TASK DESCRIPTION –
Use the purchase terms to answer these questions.
(a) In what form must additions or amendments to the general terms be agreed upon?
(b) How long after receipt, at the latest, must a party that has received drawings for review provide its comments?
(c) At whose expense are the tools to be maintained?

SELECTED EXCERPT –
%%
Purchase Terms
1 General Terms
1.1 These general terms shall apply to Proplate's purchase of goods and/or services unless otherwise agreed in writing between the parties. Goods also refer to materials provided by Proplate or a third party that have been processed by the Supplier.
1.2 Additions or amendments to these general terms shall only apply if agreed upon in writing.
1.3 "Proplate" refers to Proplate AB, 556643-3867, and its subsidiaries. "Supplier" refers to any company that delivers goods (including materials) to Proplate or provides services to Proplate.
1.4 If the Supplier applies their own general or specific delivery/sales terms, these Proplate general purchase terms shall take precedence in case of conflicting terms, unless the parties have agreed in writing on different order of precedence.
2 Kvalitet & Miljö
2.1 The Supplier undertakes to follow the technical specifications, requirements, and other regulations as established by Proplate ("Agreed Specification"). The Supplier further guarantees that the provided goods/services are correct and professionally executed. To the extent that the design of the goods/services is not affected by the Agreed Specification, the Supplier is also responsible for ensuring that the goods/services comply with applicable laws and regulations.
2.2 Proplate shall have the right, after reasonable prior notice, to visit the Supplier's premises to conduct inspections of the Supplier's manufacturing, carry out sampling, and perform other necessary controls. Completed inspections shall not affect the Supplier's warranty obligations.
2.3 The Supplier should follow local waste management regulations and also be familiar with Proplate's environmental work (environmental policy, sustainability efforts).
3 Drawings and descriptions
3.1 Drawings and technical documents that one party provides to the other shall remain the property of the first-mentioned party and may not be copied, reproduced, handed over, or otherwise disclosed to a third party without consent.
3.2 A party that has received drawings, etc., for review shall provide the other party with comments without delay, but no later than three weeks after receipt. Otherwise, the drawings, etc., shall be considered approved.
3.3 Review and approval do not imply any limitation of the other party's liability for defects, performance deviations, etc.
4 Tools
4.1 Without Proplate's written consent, the Supplier may not transfer, alter, scrap, or use for another party's account tools and other devices specifically manufactured for the production or control of goods for Proplate.
4.2 Tools provided or otherwise financed by Proplate and tools acquired by the Supplier at Proplate's request are Proplate's property and may be freely disposed of by Proplate. Such tools shall be marked by the Supplier in such a way that it is clearly indicated that the tools belong to Proplate and shall be stored separately from tools not intended for manufacturing for Proplate.
4.3 The Supplier shall, on their own initiative and at their own expense, maintain and, when necessary, renew all tools regardless of who owned the original tool. In cases where tools need to be renewed, the Supplier shall notify Proplate of this in good time.
%%
EXTRACTED MATERIAL –
%%
Relaxed structures: BiSb2GaTe6

In BiSb2GaTe6, one Te atom in 18 (site 2 of 6) was replaced by As or Se. All runs used one cell of 30 atoms, in which the atoms and the lattice relaxed.

BiSb2GaTe6 (P1), relaxed in rVV10 (our DFT code) (doubtful: the cell's symmetry or starting geometry may have kept it from a lower structure):
30
Lattice="7.547 -4.3423 0.1452 -2.3218 4.3479 10.2527 -7.5296 -8.6548 -0.1611" pbc="T T T"
Te 0.051 -8.666 0.131
Te 0.045 -4.334 0.136
Te 0.039 -0.002 0.142
Sb -5.004 -8.658 1.71
Sb 2.537 -8.668 1.86
Sb 2.531 -4.336 1.866
Sb -1.217 -10.826 2.216
Sb -1.223 -6.494 2.222
Sb -1.229 -2.162 2.227
Te -6.138 -6.483 3.536
Te 1.403 -6.493 3.687
Te 1.398 -2.161 3.692
Te -2.493 -8.665 3.851
Te -2.499 -4.333 3.857
Te 5.043 -4.343 4.007
Te -7.357 -4.309 6.315
Te 0.184 -4.318 6.465
Te 0.178 0.014 6.47
Te -3.702 -6.491 6.68
Te -3.708 -2.159 6.685
Te 3.833 -2.169 6.835
Ga -5.099 -4.326 7.865
Ga 2.442 -4.336 8.016
Ga 2.436 -0.004 8.021
Bi -1.064 -6.486 8.33
Bi -1.07 -2.153 8.336
Bi -1.076 2.179 8.341
Te -5.853 -6.46 9.989
Te -5.859 -2.128 9.994
Te 1.682 -2.138 10.145

BiSb2GaTe6 (P1), relaxed in r2SCAN+rVV10 (our DFT code) (doubtful: the cell's symmetry or starting geometry may have kept it from a lower structure):
30
Lattice="7.39 -4.2183 0.1492 -2.2742 4.2161 10.3404 -7.3814 -8.4221 -0.1512" pbc="T T T"
Te 0.051 -8.428 0.143
Te 0.049 -4.215 0.143
Te 0.046 -0.002 0.144
Sb -4.915 -8.422 1.683
Sb 2.472 -8.427 1.833
Sb 2.469 -4.213 1.834
Sb -1.202 -10.533 2.192
Sb -1.205 -6.32 2.192
Sb -1.208 -2.107 2.193
Te -6.016 -6.314 3.477
Te 1.371 -6.318 3.627
Te 1.369 -2.105 3.628
Te -2.439 -8.429 3.802
Te -2.441 -4.215 3.803
Te 4.946 -4.22 3.953
Te -7.185 -4.206 6.469
Te 0.202 -4.211 6.619
Te 0.199 0.002 6.62
Te -3.655 -6.32 6.857
Te -3.658 -2.107 6.858
Te 3.729 -2.111 7.008
Ga -5.02 -4.212 8.029
Ga 2.367 -4.217 8.179
Ga 2.364 -0.004 8.18
Bi -1.051 -6.318 8.446
Bi -1.053 -2.105 8.446
Bi -1.056 2.109 8.447
Te -5.735 -6.309 10.064
Te -5.737 -2.096 10.065
Te 1.65 -2.1 10.215

BiSb2GaTe6 (P1), relaxed in LDA (CP2K) (doubtful: the cell's symmetry or starting geometry may have kept it from a lower structure):
30
Lattice="7.3278 -4.1939 0.1491 -2.2758 4.14 9.8643 -7.3448 -8.415 -0.0731" pbc="T T T"
Te -0.013 -4.207 0.135
Te -0.008 -0.004 0.11
Te -0.019 -8.41 0.161
Sb -4.88 -8.41 1.738
Sb 2.459 -4.198 1.836
Sb 2.453 -8.401 1.862
Sb -1.214 -6.317 2.149
Sb -1.209 -2.114 2.124
Sb -1.22 -10.52 2.175
Te -6 -6.336 3.517
Te 1.334 -6.327 3.641
Te 1.34 -2.124 3.616
Te -2.481 -8.403 3.796
Te -2.475 -4.2 3.771
Te 4.858 -4.191 3.895
Te -7.141 -4.281 6.121
Te 0.192 -4.272 6.244
Te 0.198 -0.069 6.219
Te -3.647 -2.115 6.445
Te -3.653 -6.318 6.47
Te 3.686 -2.106 6.568
Ga -4.952 -4.212 7.703
Ga 2.382 -4.203 7.827
Ga 2.387 0 7.801
Bi -1.075 -2.16 8.026
Bi -1.069 2.043 8.001
Bi -1.08 -6.363 8.052
Te -5.741 -6.443 9.701
Te -5.736 -2.24 9.676
Te 1.598 -2.231 9.8

As substituting for Te (site 2 of 6) in BiSb2GaTe6 (P1), 1 in 18, relaxed in rVV10 (our DFT code) (doubtful: the cells may differ in a second way, such as a distortion that only some of them made, so their differences needn't come from the stated change):
30
Lattice="7.5016 -4.2717 0.2738 -2.2737 4.0387 10.1319 -7.6123 -8.7333 0.0857" pbc="T T T"
Te 0.022 -0.057 0.168
Te 0.022 -4.359 0.304
Te -0.036 -8.691 0.426
Sb -5.084 -8.798 1.953
Sb 2.487 -4.33 2.034
Sb 2.444 -8.703 2.104
Sb -1.227 -2.225 2.385
Sb -1.256 -10.919 2.515
Sb -1.264 -6.576 2.495
Te -6.197 -6.739 3.771
Te 1.344 -6.651 3.94
Te 1.352 -2.262 3.866
Te -2.553 -4.356 4.009
Te -2.598 -8.698 4.096
Te 5.033 -4.282 4.175
Te -7.423 -4.698 6.405
As 0.103 -0.278 6.491
Te 0.107 -4.652 6.599
Te -3.702 -2.154 6.762
Te -3.774 -6.526 6.911
Te 3.814 -2.105 6.904
Ga 2.266 0.086 7.723
Ga -5.123 -4.285 7.806
Ga 2.409 -4.211 7.963
Bi -0.963 1.811 8.195
Bi -0.951 -2.268 8.313
Bi -1.13 -6.788 8.618
Te -5.881 -2.885 10.098
Te 1.696 1.507 10.134
Te 1.661 -2.805 10.258

As substituting for Te (site 2 of 6) in BiSb2GaTe6 (P1), 1 in 18, relaxed in r2SCAN+rVV10 (our DFT code) (doubtful: the cells may differ in a second way, such as a distortion that only some of them made, so their differences needn't come from the stated change):
30
Lattice="7.3181 -4.1561 0.287 -2.1968 3.9423 10.2379 -7.4387 -8.5206 0.0661" pbc="T T T"
Te 0.019 -0.054 0.193
Te 0.012 -4.247 0.314
Te -0.043 -8.47 0.443
Sb -4.966 -8.587 1.907
Sb 2.431 -4.238 1.979
Sb 2.376 -8.496 2.075
Sb -1.198 -2.169 2.368
Sb -1.243 -10.65 2.489
Sb -1.238 -6.413 2.488
Te -6.057 -6.586 3.699
Te 1.336 -2.238 3.79
Te 1.31 -6.502 3.887
Te -2.49 -4.242 3.974
Te -2.548 -8.476 4.053
Te 4.903 -4.159 4.142
Te -7.239 -4.581 6.534
Te 0.113 -4.532 6.745
As 0.136 -0.268 6.689
Te -3.604 -2.067 6.909
Te -3.686 -6.328 7.07
Te 3.727 -2.01 7.066
Ga -5.009 -4.143 7.899
Ga 2.234 0.114 7.885
Ga 2.349 -4.077 8.07
Bi -0.918 1.764 8.324
Bi -0.898 -2.208 8.456
Bi -1.087 -6.613 8.755
Te -5.715 -2.827 10.165
Te 1.682 1.476 10.239
Te 1.651 -2.749 10.337

As substituting for Te (site 2 of 6) in BiSb2GaTe6 (P1), 1 in 18, relaxed in LDA (CP2K) (doubtful: the cells may differ in a second way, such as a distortion that only some of them made, so their differences needn't come from the stated change):
30
Lattice="7.308 -4.1745 0.2386 -2.243 3.9574 9.7586 -7.3659 -8.447 0.0707" pbc="T T T"
Te 0.01 -0.074 0.132
Te -0.024 -8.421 0.348
Te 0.003 -4.229 0.264
Sb -4.898 -8.517 1.891
Sb 2.426 -8.455 2.029
Sb 2.45 -4.206 1.99
Sb -1.189 -2.143 2.229
Sb -1.185 -10.58 2.324
Sb -1.206 -6.369 2.316
Te -6.015 -6.491 3.66
Te 1.323 -6.42 3.813
Te 1.3 -2.148 3.774
Te -2.495 -8.447 3.935
Te -2.484 -4.222 3.859
Te 4.889 -4.171 4.007
Te -7.168 -4.498 6.139
As 0.109 -0.243 6.188
Te 0.149 -4.476 6.314
Te -3.614 -2.112 6.467
Te -3.662 -6.354 6.574
Te 3.674 -2.094 6.611
Ga 2.199 0.044 7.468
Ga -4.939 -4.191 7.596
Ga 2.37 -4.158 7.762
Bi -0.965 1.777 7.851
Bi -0.942 -2.166 7.955
Bi -1.092 -6.559 8.228
Te -5.733 -2.643 9.724
Te 1.628 1.561 9.731
Te 1.589 -2.595 9.887

Se substituting for Te (site 2 of 6) in BiSb2GaTe6 (P1), 1 in 18, relaxed in rVV10 (our DFT code) (doubtful: the cells may differ in a second way, such as a distortion that only some of them made, so their differences needn't come from the stated change):
30
Lattice="7.6072 -4.479 0.0915 -2.354 4.5888 10.3883 -7.3953 -8.5873 -0.3393" pbc="T T T"
Te 0.194 -8.687 -0.031
Te 0.126 -4.337 0.099
Te 0.054 -0.025 0.116
Sb -4.864 -8.596 1.511
Sb 2.657 -8.728 1.716
Sb 2.61 -4.35 1.819
Sb -1.022 -10.844 2.107
Sb -1.091 -6.48 2.165
Sb -1.156 -2.116 2.286
Te -6.049 -6.306 3.442
Te 1.498 -6.407 3.618
Te -2.361 -8.71 3.694
Te 1.428 -2.013 3.716
Te -2.431 -4.352 3.786
Te 5.149 -4.461 4.01
Te -7.318 -4.008 6.241
Te 0.22 -4.101 6.422
Te -3.606 -6.584 6.598
Te -3.632 -2.202 6.69
Se 0.202 0.227 6.719
Te 3.877 -2.322 6.885
Ga -5.014 -4.428 7.607
Ga 2.518 -4.558 7.782
Ga 2.38 -0.187 7.872
Bi -0.926 -6.332 8.312
Bi -0.948 -1.932 8.403
Bi -1.023 2.349 8.481
Te -5.723 -5.84 9.911
Te -5.814 -1.481 9.988
Te 1.736 -1.593 10.191

Se substituting for Te (site 2 of 6) in BiSb2GaTe6 (P1), 1 in 18, relaxed in r2SCAN+rVV10 (our DFT code) (doubtful: the cells may differ in a second way, such as a distortion that only some of them made, so their differences needn't come from the stated change):
30
Lattice="7.4571 -4.3808 0.097 -2.3032 4.4851 10.493 -7.2309 -8.3675 -0.353" pbc="T T T"
Te 0.207 -8.479 -0.02
Te 0.134 -4.232 0.109
Te 0.06 -0.019 0.136
Sb -4.748 -8.369 1.466
Sb 2.621 -8.505 1.666
Sb 2.564 -4.245 1.773
Sb -0.986 -10.58 2.082
Sb -1.057 -6.324 2.15
Sb -1.126 -2.066 2.272
Te -5.912 -6.12 3.364
Te -2.292 -8.504 3.649
Te 1.478 -6.238 3.556
Te -2.366 -4.253 3.742
Te 1.407 -1.955 3.656
Te 5.056 -4.37 3.975
Te -7.153 -3.886 6.381
Te 0.227 -3.983 6.568
Te -3.52 -6.439 6.753
Te -3.559 -2.166 6.846
Se 0.209 0.237 6.892
Te 3.799 -2.287 7.057
Ga -4.914 -4.333 7.709
Ga 2.462 -4.467 7.892
Ga 2.327 -0.201 8.002
Bi -0.882 -6.166 8.441
Bi -0.915 -1.878 8.538
Bi -0.991 2.31 8.626
Te -5.585 -5.662 9.981
Te -5.68 -1.412 10.061
Te 1.71 -1.543 10.28

Se substituting for Te (site 2 of 6) in BiSb2GaTe6 (P1), 1 in 18, relaxed in LDA (CP2K) (doubtful: the cells may differ in a second way, such as a distortion that only some of them made, so their differences needn't come from the stated change):
30
Lattice="7.361 -4.3048 0.0787 -2.2841 4.4215 10.0117 -7.222 -8.3656 -0.2971" pbc="T T T"
Te 0.107 -8.415 -0.04
Te 0.058 -4.202 0.078
Te 0.015 -0.016 0.098
Sb -4.755 -8.362 1.498
Sb 2.544 -8.452 1.682
Sb 2.525 -4.203 1.773
Sb -1.049 -10.517 1.981
Sb -1.097 -6.291 2.045
Sb -1.137 -2.062 2.148
Te -5.908 -6.187 3.377
Te 1.416 -6.244 3.536
Te -2.359 -8.449 3.59
Te 1.369 -1.983 3.62
Te -2.409 -4.224 3.673
Te 4.945 -4.288 3.856
Te -7.101 -3.947 6.016
Te 0.213 -3.999 6.171
Te -3.561 -6.361 6.354
Te -3.561 -2.109 6.422
Se 0.206 0.207 6.451
Te 3.724 -2.189 6.596
Ga -4.875 -4.256 7.454
Ga 2.436 -4.352 7.596
Ga 2.313 -0.116 7.671
Bi -0.957 -6.161 7.991
Bi -0.955 -1.887 8.069
Bi -1.007 2.255 8.14
Te -5.613 -5.825 9.594
Te -5.674 -1.595 9.66
Te 1.651 -1.658 9.839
%%
RESPONSE AREA –
(a) In writing.
(b) Three weeks.
(c) The Supplier's.